> **Task details**
Every line below that mentions the word "PBEsol" should be copied out.

> **Supplied information**
□ □ □ □ □ □ □

Relaxed structures: Zr3PtPd2Al3

In Zr3PtPd2Al3, every Pt atom was replaced by Cu, Ru or Rh. Each began in the structure of Zr3PtPd2Al3, and the atoms and the lattice relaxed within its symmetry.

Zr3PtPd2Al3 (P-62m), relaxed in optB88-vdW (Quantum ESPRESSO):
{"group": "P-62m", "cell": {"a": 6.922, "c": 3.877}, "sites": [["Al", "3g", 0, 0.2506, 0.5], ["Pd", "2d", "1/3", "2/3", 0.5], ["Pt", "1a", 0, 0, 0], ["Zr", "3f", 0, 0.5906, 0]]}

Zr3CuPd2Al3 (P-62m), relaxed in PBEsol (our DFT code):
{"group": "P-62m", "cell": {"a": 7.091, "c": 3.51}, "sites": [["Al", "3g", 0, 0.2505, 0.5], ["Cu", "1a", 0, 0, 0], ["Pd", "2d", "1/3", "2/3", 0.5], ["Zr", "3f", 0, 0.6031, 0]]}

Zr3CuPd2Al3 (P-62m), relaxed in optB88-vdW (Quantum ESPRESSO):
{"group": "P-62m", "cell": {"a": 7.112, "c": 3.584}, "sites": [["Al", "3g", 0, 0.2489, 0.5], ["Cu", "1a", 0, 0, 0], ["Pd", "2d", "1/3", "2/3", 0.5], ["Zr", "3f", 0, 0.6028, 0]]}

Zr3RuPd2Al3 (P-62m), relaxed in PBEsol (our DFT code):
{"group": "P-62m", "cell": {"a": 6.558, "c": 4.175}, "sites": [["Al", "3g", 0, 0.2405, 0.5], ["Pd", "2d", "1/3", "2/3", 0.5], ["Ru", "1a", 0, 0, 0], ["Zr", "3f", 0, 0.5901, 0]]}

Zr3RuPd2Al3 (P-62m), relaxed in optB88-vdW (Quantum ESPRESSO):
{"group": "P-62m", "cell": {"a": 6.62, "c": 4.206}, "sites": [["Al", "3g", 0, 0.2406, 0.5], ["Pd", "2d", "1/3", "2/3", 0.5], ["Ru", "1a", 0, 0, 0], ["Zr", "3f", 0, 0.5915, 0]]}

Zr3RhPd2Al3 (P-62m), relaxed in PBEsol (our DFT code):
{"group": "P-62m", "cell": {"a": 7.137, "c": 3.508}, "sites": [["Al", "3g", 0, 0.257, 0.5], ["Pd", "2d", "1/3", "2/3", 0.5], ["Rh", "1a", 0, 0, 0], ["Zr", "3f", 0, 0.6008, 0]]}

Zr3RhPd2Al3 (P-62m), relaxed in optB88-vdW (Quantum ESPRESSO):
{"group": "P-62m", "cell": {"a": 7.171, "c": 3.572}, "sites": [["Al", "3g", 0, 0.2563, 0.5], ["Pd", "2d", "1/3", "2/3", 0.5], ["Rh", "1a", 0, 0, 0], ["Zr", "3f", 0, 0.6008, 0]]}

□ □ □ □ □ □ □

> **Response box**
Zr3CuPd2Al3 (P-62m), relaxed in PBEsol (our DFT code):
Zr3RuPd2Al3 (P-62m), relaxed in PBEsol (our DFT code):
Zr3RhPd2Al3 (P-62m), relaxed in PBEsol (our DFT code):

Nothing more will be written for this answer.